History of Sikhs (Contd.)

The months leading up to the partition India in 1947, saw heavy conflict in the Punjab between Sikh and Muslim, which saw the effective ethnic cleansing of Sikhs from West Punjab which mirrored a similar ethnic cleansing of Muslims in East Punjab.

The 1960s saw growing animosity and rioting, as the Sikhs agitated for the creation of a Sikh majority state, a undertaking which was promised to the Sikh leader Master Tara Singh by Nehru in return for Sikh political support during the negotiations for Indian Independence. Sikhs obtained the Sikh majority state of Punjab on November 1, 1966.

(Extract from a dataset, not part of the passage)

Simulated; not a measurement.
{"formula": "Mn10Ge3Si3", "space_group": "P-62m", "property": "relaxed structure and formation energy", "method": {"name": "r²SCAN", "program": "dft", "known_error": "On magnetic metals in our tests, it missed measured formation enthalpies by 0.08 eV per atom and volumes by 2% on average. Its competing phases and elements may have used one too. Put on one zero, their energies agreed within 0.13 meV per atom in nine of ten, but about one magnetic run in fifty ended in another state."}, "notes": ["A learned potential took the relaxation's first steps, and DFT finished it. No distortion of lower symmetry was looked for, except any that an order of spins or orbitals brings, so the crystal may be unstable against one.", "The hull is built from a list of measured and predicted phases of these elements, in the same method. Most of those were relaxed by a learned potential and then loosely by DFT, which in a few left the potential's cell as it was.", "In our tests the cohesive energies of 22 transition metals missed by 0.4 eV per atom on average, and a compound carries its elements' errors in proportion.", "The states at the Fermi level are averaged over about 0.1 eV.", "A label such as Mn1 counts that element's sites, in the structure's order.", "Our list of phases has no other structure of this formula, so none was compared.", "The relaxed crystal is itself among the listed phases, one from the Materials Project.", "r²SCAN can give a metal moments that are too large, or that the real one lacks, and can choose the wrong order.", "r²SCAN's large moments on Mn made several metals' volumes over 5% too large in our tests."], "structure": {"cell": {"a": 7.067, "c": 4.914}, "sites": [["Mn", "3f", 0.2417, 0, 0], ["Mn", "3g", 0.7566, 0, 0.5], ["Mn", "4h", "1/3", "2/3", 0.2547], ["Ge", "3f", 0.6009, 0, 0], ["Si", "3g", 0.3961, 0, 0.5]], "relaxed_in": "r²SCAN", "before_relaxation": {"source": "a calculated one from the Materials Project", "space_group": "P-62m", "cell": {"a": 7.019, "c": 4.885}, "sites": [["Mn", "3f", 0.2435, 0, 0], ["Mn", "3g", 0.7569, 0, 0.5], ["Mn", "4h", "1/3", "2/3", 0.2558], ["Ge", "3f", 0.6018, 0, 0], ["Si", "3g", 0.395, 0, 0.5]]}}, "values": {"formation_energy_eV_per_atom": -0.273, "energy_above_hull_meV_per_atom": 13, "cohesive_energy_eV_per_atom": 3.89, "band_gap_eV": 0.0, "states_at_fermi_level_per_eV_per_atom": 0.37, "unenhanced_sommerfeld_coefficient_mJ_per_K2_per_mol_of_atoms": 0.87, "density_g_per_cm3": 6.65, "volume_Å3_per_atom": 13.28, "magnetic_order": "ferromagnetic", "kind_of_order_is_decided_in_this_method": true, "net_moment_μB_per_formula_unit": 29.11, "dimensions_of_bonding": 3, "is_polar": false, "nearest_neighbours_Å": {"Mn–Mn": 2.41, "Mn–Si": 2.45, "Mn–Ge": 2.46}, "neighbours": {"Mn1": "3 Ge (2 at 2.46 and 1 at 2.54 Å), 2 Si at 2.69 Å and 10 Mn (2 at 2.96, 4 at 3.00 and 4 at 3.01 Å)", "Mn2": "3 Si (2 at 2.45 and 1 at 2.55 Å), 2 Ge at 2.69 Å and 10 Mn (6 at 2.98 and 4 at 3.00 Å)", "Mn3": "8 Mn (2 at 2.41 to 2.50 and 6 at 2.98 to 3.01 Å), 3 Si at 2.48 Å and 3 Ge at 2.50 Å", "Ge": "9 Mn at 2.46 to 2.69 Å and 2 Si at 2.85 Å", "Si": "9 Mn at 2.45 to 2.69 Å and 2 Ge at 2.85 Å"}, "shortest_distances_of_other_pairs_Å": {"Ge–Ge": 3.74, "Si–Si": 3.76}, "lowest_mixture_of_other_formulas": [{"formula": "Mn5Ge3", "space_group": "P6_3/mcm", "share_of_atoms": 0.5, "formation_energy_eV_per_atom": -0.193, "structure_is_from": "the Materials Project"}, {"formula": "Mn5Si3", "space_group": "P6_3/mcm", "share_of_atoms": 0.5, "formation_energy_eV_per_atom": -0.378, "structure_is_from": "the Materials Project"}], "energy_above_that_mixture_meV_per_atom": 13}, "notes_on_the_results": {"notes": ["The formation energy is relative to antiferromagnetic δ-Mn (lower in r²SCAN than its usual form), diamond Ge and diamond Si."]}, "run_times": {"relaxation_and_ground_state": ["The learned potential PET-OMat, first guess at the structure, which DFT may not use (16 atoms): 8 s on 4 vCPUs (Intel Xeon).", "r²SCAN single point, 14 runs (16 atoms, spin-polarised): from 13 s (80 k-points) to 2.5 min (216 k-points, light settings) on 4 vCPUs, summing to 15 min.", "r²SCAN single point, 3 runs (16 atoms, 288 k-points, spin-polarised, light settings): 28 to 31 s each on 16 vCPUs (Intel Xeon), summing to 88 s.", "r²SCAN relaxation, 2 runs (16 atoms, 216 k-points, spin-polarised, 6 steps): 74 to 87 s each on 4 vCPUs (Intel Xeon).", "r²SCAN relaxation (16 atoms, 216 k-points, spin-polarised, 6 steps): 5 s on one H100 GPU.", "r²SCAN single point with band energies (16 atoms, 490 k-points, bands at 120 k-points, spin-polarised): 2.2 min on 4 vCPUs (AMD EPYC 9R45).", "Together these used 1.7 vCPU-hours and 5 s of an H100."]}}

Communal tensions arose again in the late 1970s, fueled by Sikh claims of discrimination and marginalization by the Hindu dominated Indian National Congress ruling party and the "dictatorial" tactics adopted the then Indian Prime Minister, Indira Gandhi. Frank argues that Gandhi's assumption of emergency powers in 1975 resulted in the weakening of the "legitimate and impartial machinery of government" and her increasing "paranoia" of opposing political groups led her to instigate a "despotic policy of playing castes, religions and political groups against each other for political advantage". As a reaction against these actions came the emergence of the Sikh leader Sant Jarnail Singh Bhindranwale who vocalized Sikh sentiment for justice and advocated the creation of a Sikh homeland, Khalistan. This accelerated Punjab into a state of communal violence. Gandhi's 1984 action to defeat Sant Bhindranwale and desecration of the Golden Temple via Operation Bluestar enraged the Sikhs and ultimately led to Gandhi's assassination by her Sikh bodyguards.

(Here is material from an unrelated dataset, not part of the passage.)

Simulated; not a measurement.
{"fragment": "acac", "formula": "C5H7O2", "abbreviations": {"acac": "acetylacetonate, C5H7O2"}, "face": "IrAl(110)", "about": "Part of a network of reactions for the thermal atomic layer deposition of IrAl on itself. The slab was cut from the crystal at rev-vdW-DF2's lattice (a = 3.006 Å), and is 6.5 Å thick, with its lowest 50% of atoms held and Al and Ir outermost. In rev-vdW-DF2 it had the lowest surface energy, by only 1 to 3%, of 8 endings of 5 low-index faces that aren't polar, each in its smallest cell, at chemical potentials midway between those of the film's equilibria with its two neighbouring solids. In rev-vdW-DF2's tests of this slab with Cl, CO and an adatom, a finer k-mesh than the energies' moved an energy of adsorption by up to 0.04 eV (2.2%), a wider cell (where the site was the same) by 0.02 eV (1.0%), and more held layers by 0.08 eV (4.1%), where the percentages are of those energies' mean size.", "method": "Plane-wave PAW DFT. rev-vdW-DF2 made the structures and vibrations, from starts that learned potentials proposed, and r²SCAN+rVV10, optB88-vdW and RPBE are single points on those structures. optB88-vdW is close kin to rev-vdW-DF2, so their agreement shows little, and RPBE has no dispersion, so it binds large fragments too weakly. A star marks what is adsorbed. Each fragment is alone in its cell on a clean face, where a film that grows is crowded and rough. Energies are electronic, with no zero-point energy unless they say so. The slab is Al32Ir32, with its lowest 32 atoms held, in a cell of 1.02 nm² by 25 Å, with a dipole correction. Its k-mesh is 2×2 shifted for structures and 3×3 for energies, which are extrapolated from a Gaussian smearing of 0.2 eV. Each energy had a search for lower electronic states. rev-vdW-DF2's also tested for a magnet, and the other methods have spin only where it found one. Free molecules and solids were relaxed in rev-vdW-DF2 too, in cells and meshes of their own, and each method has one cutoff for them and the slab. Atoms count as bonded within 1.22 times the sum of their covalent radii plus 0.1 Å, and hollows of different stacking aren't told apart.", "search": "The learned potential PET-MAD relaxed 112 starts, which were made by docking it at random sites. It then tried 96 changes to the lowest. Another learned potential relaxed 144 more starts. DFT relaxed 5 of the proposed structures.", "known_errors": ["Against 9 binding energies of H, O and small molecules on Ru, Rh and Ir, derived from measurements, the mean absolute error was 0.33 eV (29% of the mean size) in rev-vdW-DF2, 0.49 (43%) in r²SCAN+rVV10, 0.33 (29%) in optB88-vdW and 0.29 (25%) in RPBE. In rev-vdW-DF2, all of them were too strong. RPBE's error is mostly that of NH₃ and two alkanes, which it binds too weakly or not at all. In rev-vdW-DF2, 7 differences between them of over 0.2 eV (0.61 on average) were 25% off, and 100% had the right sign. So rev-vdW-DF2 missed our pass mark (0.2 eV and 25%, with differences under 50% off and 85% right in sign). Trends between faces are barely tested. No measured case had a halogen, a precursor or a large ligand, or was on Mo or a compound.", "A random 75 early fragments were searched again, about three times as hard and from another seed. In rev-vdW-DF2 that found a state over 0.1 eV lower (3% of a mean formation energy) in 6 of them, by at most 0.8 eV. The larger ones among them had had about 50 to 65 starts on PET-MAD, where later ones have 112."], "formation_energy_eV": {"reaction": "5 CH4(g) + 2 H2O(g) → acac* + 8.5 H2(g)", "rev-vdW-DF2": 3.87, "r²SCAN+rVV10": 4.37, "optB88-vdW": 3.75, "RPBE": 6.31, "range": "2.56 eV, 56% of their mean size (0.62 eV without RPBE)", "signs": "agree"}, "in_rev-vdW-DF2": {"bonded": "C to 1 Ir (×2); O to 1 Al and 1 Ir; O to 1 Al", "bonds_to_the_slab_Å": {"C5–Ir(s)": [2.16], "O6–Al(s)": [1.94], "O6–Ir(s)": [2.24], "C7–Ir(s)": [2.24], "O14–Al(s)": [1.86]}, "own_bonds_Å": {"C1–C5": 1.51, "C5–O6": 1.39, "C5–C7": 1.5, "C7–C9": 1.43, "C9–C10": 1.5, "C9–O14": 1.31}, "bader_charge_e": -1.3, "bader_charges_e": {"C1": 0.03, "C5": 0.43, "O6": -1.22, "C7": -0.1, "C9": 0.66, "C10": 0.01, "O14": -1.3}, "work_function_eV": {"clean": 5.22, "with_it": 4.31}, "d_band_centre_of_the_bonded_atoms_when_clean_eV": -1.69, "largest_move_of_a_slab_atom_Å": 0.33, "wavenumbers_cm-1": "83 106 139 153 208 219 235 250 276 305 316 400 464 477 545 565 608 788 870 909 938 983 994 1019 1142 1166 1187 1341 1346 1352 1388 1409 1419 1434 1445 2914 2923 2980 2994 3001 3041 3044", "poses_and_their_eV_above_it_on_the_structures_mesh": [["C to 1 Ir (×2); O to 1 Al and 1 Ir; O to 1 Al", 0.0], ["C to 1 Ir (×3); O to 2 Al; O to 1 Al", 0.05], ["O to 1 Al (×2); C to 1 Ir (×2)", 0.19], ["O to 1 Ir; C to 1 Ir (×2); O to 1 Al", 0.38], ["C to 1 Ir (×2); O to 1 Al and 1 Ir; C to 1 Al and 1 Ir; O to 1 Al", 0.59]], "structure_Å": "C1 0.00 0.00 2.99; H2 0.29 -0.55 3.90; H3 0.77 0.75 2.76; H4 -0.95 0.51 3.18; C5 -0.14 -0.98 1.85; O6 1.07 -1.42 1.35; C7 -1.13 -2.10 1.97; H8 -0.73 -2.97 2.51; C9 -2.48 -1.76 2.28; C10 -3.35 -2.65 3.11; H11 -3.32 -2.27 4.14; H12 -4.40 -2.60 2.78; H13 -3.01 -3.69 3.10; O14 -2.93 -0.55 2.03; Ir(s) -0.07 -0.25 -0.18; Al(s) 1.03 -2.82 0.00; Ir(s) -1.64 -2.69 -0.13; Al(s) -2.63 -0.09 0.25"}, "run_times": ["a search for a fragment's poses with the learned potential PET-MAD (78 atoms): 433 s on 16 vCPUs (Intel Xeon).", "relaxations with a learned potential, and not DFT (78 atoms): 26 s on one shared H100.", "rev-vdW-DF2 relaxation of a slab, 6 runs (64 to 78 atoms): 18 to 239 s each on 16 vCPUs (AMD EPYC, Intel Xeon).", "rev-vdW-DF2 single point on a slab, with a search for lower electronic states, 4 runs (64 to 78 atoms): 13 to 848 s each on 16 vCPUs (AMD EPYC, Intel Xeon).", "r²SCAN+rVV10 single point on a slab, with a search for lower electronic states, 2 runs (64 to 78 atoms): 79 to 214 s each on 16 vCPUs (AMD EPYC).", "optB88-vdW single point on a slab, with a search for lower electronic states, 2 runs (64 to 78 atoms): 30 to 118 s each on 16 vCPUs (AMD EPYC, Intel Xeon).", "RPBE single point on a slab, with a search for lower electronic states, 2 runs (64 to 78 atoms): 19 to 80 s each on 16 vCPUs (AMD EPYC, Intel Xeon).", "rev-vdW-DF2 force constants of an adsorbate by finite differences in the DFT code, 3 runs (78 atoms): 382 to 989 s each on 16 vCPUs (AMD EPYC, Intel Xeon)."]}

This resulted in an explosion of state sponsored violence against the Sikh community in the anti Sikh Riots which resulted in the massacre of thousands of Sikhs throughout India; Khushwant Singh described the actions as being a Sikh pogrom in which he "felt like a refugee in my country. In fact, I felt like a Jew in Nazi Germany". Since 1984, relations between Sikhs and Hindus have reached a rapprochement helped by growing economic prosperity; however in 2002 the claims of the popular right-wing Hindu organization the RSS, that "Sikhs are Hindus" angered Sikh sensibilities. Many Sikhs still are campaigning for justice for victims of the violence and the political and economic needs of the Punjab espoused in the Khalistan movement.

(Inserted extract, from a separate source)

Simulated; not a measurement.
{"formula": "CdGeAsP", "space_group": "Cc", "property": "point defect", "of": {"defect": "In on Cd's site"}, "method": {"name": "r²SCAN supercell at one k-point, searched from several starting structures in PBEsol, corrected for its size, and set against HSE06's band edges", "program": "VASP 6.6.1, with our DFT code for the band edges and the permittivity, and pydefect 0.10.1 for the correction", "known_error": "Twenty donors' levels were 0.15 eV from measured ones on average, but the seven deeper than 0.1 eV were 0.4 off and the worst 1.4; formation energies were 0.5 eV off for Schottky and Frenkel pairs, nearly all in halides, and a like calculation of neutral oxygen vacancies was 0.8 eV off."}, "notes": ["Charges from +1 to −1 were calculated, in a supercell of 48 atoms whose images lie 10.8 Å apart. There, at one mean-value k-point, away from Γ, VASP relaxed eight defect structures with PBEsol, and then, with r²SCAN, the best at each charge that the defect held. A relaxation stops, often at its first step in the second functional, once it is predicted to gain under 4 meV more in the first or 8 meV in the second, and that gain is counted. One that runs out of steps may have up to 50 meV left. The size correction (after Kumagai and Oba) uses a static permittivity of 14.8 to 14.9 by axis.", "Only the nearest neighbours are listed, so longer bonds may be left out."], "caution": "Some of these results are doubtful; see the notes after them.", "values": {"host_band_gap_eV": 1.03, "stable_charges": [1, 0], "further_charges_may_be_stable": true, "transition_levels": [{"charges": "+1/0", "above_valence_band_eV": 1.02, "below_conduction_band_eV": 0.01, "kind": "shallow donor"}], "formation_energy_with_fermi_level_at_valence_band_top_eV": {"+1": -0.29, "0": 0.73}, "formation_energy_with_fermi_level_in_mid_gap_eV": 0.22, "growth_for_these_energies": {"favours_the_defect": "most", "chemical_potentials_from_elements_at_0_K_eV": {"In": -0.66, "Cd": -0.36}, "in_equilibrium_with": ["solid CdGeP₂ from the Materials Project", "solid GeAs from the Materials Project", "solid InAs from the Materials Project"]}}, "structure": {"cell": {"a": 8.302, "b": 8.304, "c": 6.871, "beta": 126.49}, "sites": [["Cd", "4a", 0, 0.1343, 0], ["Ge", "4a", 0.0128, 0.3795, 0.5005], ["As", "4a", 0.1481, 0.1378, 0.7493], ["P", "4a", 0.1182, 0.3931, 0.2513]], "relaxed_in": "r²SCAN", "starting_structure": "a calculated one from the Open Quantum Materials Database"}, "ground_state": {"method": "r²SCAN", "program": "our DFT code", "energy_above_hull_meV_per_atom": 3, "magnetic_order": "none"}, "notes_on_the_results": {"notes": ["Aligned by the mean electrostatic potential, HSE06's valence-band top lies 0.21 eV below r²SCAN's, and its conduction-band bottom 0.17 eV above r²SCAN's, whose gap is 0.65 eV with the supercell's settings. Unless it is said below, a deep level stays put while those edges move, so its depth changes by that edge's shift.", "The level (+1/0) is shallow: no deeper state of its electron was found by a search that began in PBEsol, and a hydrogen-like model with a calculated band mass of 0.083 free-electron masses binds it by under 0.01 eV.", "At a charge of +1, it has 2 P at 2.57 Å and 2 As at 2.64 Å, where Cd had 2 P at 2.56 Å and 2 As at 2.65 Å.", "These energies put the crystal 3 meV per atom above its competing phases of other formulas, which is within the functional's error, so it is taken as level with them, which narrows the chemical potentials' range or fixes them.", "At a charge of −1 the extra electrons spread widely from each of the search's usual starting structures that settled in PBEsol, whose conduction band lies too low. So four distorted starting structures were relaxed again at a k-point where that band lies 0.54 eV higher. The lowest structure that kept those electrons localised gave no such state back at the usual k-point, with its atoms held. A DX centre isn't ruled out.", "With the Fermi level less than 0.29 eV above the valence-band top its energy is below zero, so it would form until it had pushed the Fermi level back.", "The remaining notes are on the crystal's structure and ground state.", "At its size, the gap in r²SCAN is typically 20 to 40% too narrow, by our tests, and can be under half the real one."]}, "run_times": {"this_property": ["Our DFT code, r²SCAN single point (8 atoms, 60 k-points): 8 s on 4 vCPUs (AMD EPYC).", "Our DFT code, HSE06 single point with band energies (8 atoms, 75 k-points, bands at 3 k-points): 78 s on 16 vCPUs (AMD EPYC).", "Our DFT code, r²SCAN single point with band energies (8 atoms, 5×5×5 k-mesh, bands at 4 k-points): 14 s on 4 vCPUs (AMD EPYC).", "Our DFT code, r²SCAN DFPT Γ-point phonons, permittivity and Born charges with their ground state (8 atoms, 200 k-points, further k-points of its own for the field's response): 4.7 min on 16 vCPUs (AMD EPYC).", "pydefect, finite-size charge corrections, 8 runs: 2 to 3 s each on 4 vCPUs (AMD EPYC), summing to 20 s.", "Its runs, timed or not, include those on the perfect crystal, and any on an element, but not those behind its hull of competing phases."]}}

In 1996 the Special Rapporteur for the Commission on Human Rights on freedom of religion or belief, Abdelfattah Amor (Tunisia, 1993–2004), visited India in order to compose a report on religious discrimination. In 1997, Amor concluded, "it appears that the situation of the Sikhs in the religious field is satisfactory, but that difficulties are arising in the political (foreign interference, terrorism, etc.), economic (in particular with regard to sharing of water supplies) and even occupational fields. Information received from nongovernment (sic) sources indicates that discrimination does exist in certain sectors of the public administration; examples include the decline in the number of Sikhs in the police force and the absence of Sikhs in personal bodyguard units since the murder of Indira Gandhi."